The auto-rickshaw driver, now with a pained expression on his face, spoke again, softly and perhaps even a little apologetically, ‘We have to go in this direction. There’s no exit permitting us to reverse direction for another half a mile.’ I looked around. He was right. The road I had traveled on many times as a teenager and even on my previous visits to the city had changed: there were new dividers, new sidewalks, new intersections. I was a stranger to it; I needed help getting around. And I was being given some. I just hadn’t seen it.
My indignation subsided, quickly replaced by a scorching shame. I mumbled an apology and attempted rapprochement. I asked him where he was from, sensing from his accent he was not a Delhi local. He wasn’t. He was a migrant, one of those many thousands that flock to the city to escape their impoverished homes, perhaps leaving families behind, resigned to scraping out a day-to-day existence on the margins of an indifferent urban landscape.

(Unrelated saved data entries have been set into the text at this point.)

Calculated properties

Task: estimate the PET-OMat-S (machine-learned potential) result for Mo1 N3 Nb1 Ti1 [Amm2] (biaxially strained by -1.6% in the (001) plane).
Answer: volume per atom 10.1 Å^3/atom

Q: What does MACE-MPA-0 (machine-learned potential) give for Bi2 Fe1 O6 Sc1 [R3]?
A: The volume per atom is 13.7 Å^3/atom.

Task: estimate the SevenNet-0 (machine-learned potential) result for Eu1 Nb2 O6 [P4/mmm] ([001] axis strained uniaxially by +2%).
Answer: volume per atom 14.4 Å^3/atom

Q: What does DFT (PBE) give for Cd2 Se3 Zn1 [Imm2]?
A: The volume per atom is 27.5 Å^3/atom.

Task: estimate the SevenNet-0 (machine-learned potential) result for Cl1 Cs2 F1 [R-3m].
Answer: volume per atom 35.6 Å^3/atom

Task: estimate the DFT (PBE) result for NdLaAl2Si2 [Imm2].
Answer: volume per atom 22.4 Å^3/atom

Task: estimate the PBE+D3(BJ) result for 1T-HfS2 [P-3m1] (-1% uniaxial strain along [1-100]).
Answer: volume per atom 21.4 Å^3/atom

Q: What does SevenNet-0+D3(BJ) (machine-learned potential) give for O7 Sc2 Si1 Zr1 [Cmc21]?
A: The volume per atom is 11.2 Å^3/atom.

Task: estimate the DFT (PBE) result for Ag1 Fe1 In1 Pd1 [F-43m] (under 4 GPa pressure).
Answer: volume per atom 16.3 Å^3/atom

Task: estimate the DFT (PBEsol) result for Mo1 P1 [P63/mmc] (biaxially strained by +3% in the (10-10) plane).
Answer: volume per atom 14.7 Å^3/atom
Experiment gives unstrained Mo1 P1 (P-6m2) a volume of 14.35 Å³/atom (diffraction).

Q: What does DFT (PBEsol) give for ordered Ta0.5Nb0.5P [P-6]?
A: The volume per atom is 17.6 Å^3/atom.

Task: estimate the WC result for Ca3In [Fm-3m] (-2% biaxial strain in the (001) plane).
Answer: volume per atom 30.7 Å^3/atom

Q: What does PET-OMat-S (machine-learned potential) give for ordered In0.5Al0.25Ga0.25N [Cm] (biaxially strained by -1% in the (100) plane)?
A: The volume per atom is 13.3 Å^3/atom.

Q: What does vdW-DF give for In2 Ir1 Li1 [Fm-3m]?
A: The volume per atom is 18.4 Å^3/atom.
Measurements on In2 Ir1 Li1 (Fm-3m) find a volume of 16.88 Å³/atom (diffraction).

Q: What does MACE-MPA-0 (machine-learned potential) give for ordered TiSi0.625Ge0.375 [C2/m] (biaxially strained by -2% in the (100) plane)?
A: The volume per atom is 15.1 Å^3/atom.

Task: estimate the DFT (PBE) result for Al1 Ga1 In1 P3 [Imm2] (biaxially strained by -1% in the (001) plane).
Answer: volume per atom 22.3 Å^3/atom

We chatted; I told him I was on vacation, in town to meet family and friends. He asked me where I was visiting from. I told him; he asked me a bit about my life elsewhere.
A few minutes later, I was at my destination. He had taken the quickest, most efficient route possible under the circumstances. I paid up, added a tip, apologized again.
There are times, even now, when I remember the tone of his voice, responding to me when I first accused him of ripping me off, and I cannot but feel just a little miserable.